What are the odds that one of the other five players has a pocket pair as well?


And another one, let's say you are dealt 77.

What are the odds someone has a higher/lower pocket pair?


How do you calculate this?

Thanks.

Working out probabilities like this with more than one opponent is often difficult. To overcome this I wrote a simulation program that looks at these types of problems.

With you holding a pair and with 5 other opponents, the chance at least one player has a pair is 26.4%.

With a pair of sevens, the chance at least one opponent has a higher pair is 16.1%

The chance for a lower pair is 12.1%.

These results were based on 5 million simulations.

I would be interested to see an analytical solution or another simulation result to verify these. Although I have made hundreds of checks on the program, an undiscovered bug is always possible.

For pairs, the independence approximation is so good that it makes exact calculations with the inclusion-exclusion principle or simulated results unnecessary for all practical purposes. The approximate results are generally within a tenth of a percent.

By this approximation, when you hold 77, the probability that one of your 5 opponents holds a pair is

1 - [1 - 73/C(50,2)]⁵

=~ 26.45%

Inclusion-exclusion gives 26.41%.


For a higher pair it is:

1 - [1 - 42/C(50,2)]⁵

=~ 16.00%

Inclusion-exclusion gives 16.05%.


For a lower pair it is:

1 - [1 - 30/C(50,2)]⁵

=~ 11.66%

Inclusion-exclusion gives 11.71%. Since this is the only one that differs from yours, here are the first 3 terms of inclusion-exclusion which is good to much better than 0.01%:

5*30/C(50,2) -
C(5,2)*30*25/C(50,2)/C(48,2) +
C(5,3)*30*(24*20 + 1*24)/C(50,2)/C(48,2)/C(46,2)

=~ 11.71%

You should check that last one or run it some more. You should be closer than 12.1% after 5 million.
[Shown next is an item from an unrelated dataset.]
Computed values

solid-phase Os<sub>3</sub>(CO)<sub>12</sub>, molecular crystal, space group P21/c, 4 formula units per primitive cell by rev-vdW-DF2 => average Os-C bond distance 1.937 angstrom, mean Os-Os bond length 2.916 Å, shortest intermolecular O···C distance 3.13 angstrom, shortest O···O contact between neighboring molecules 2.93 angstrom, shortest C···C contact between neighboring molecules 3.56 angstrom, shortest intermolecular Os···O distance 4.05 angstrom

I see what you did. 12.1% includes another pair of sevens, so it isn't for a lower pair. I wrote my own quick simulation and got a result consistent with the 11.71% for a lower pair.


Output:

> p
[1] 0.1170673
> p - error
[1] 0.1168082
> p + error
[1] 0.1173264
> sims
[1] 16663222

Yes - one thing my program is very bad at doing is telling the dummy inputter, me, that he entered the wrong value. When I entered 66- (for pairs lower than 7), I got 11.7%

You guys are wizzards, thank you

Bruce, the 3.29 is for a 99.9% confidence interval? <- note the question mark.

edit. I'm 99% confident that is correct, I just wanted you to confirm.

Yes.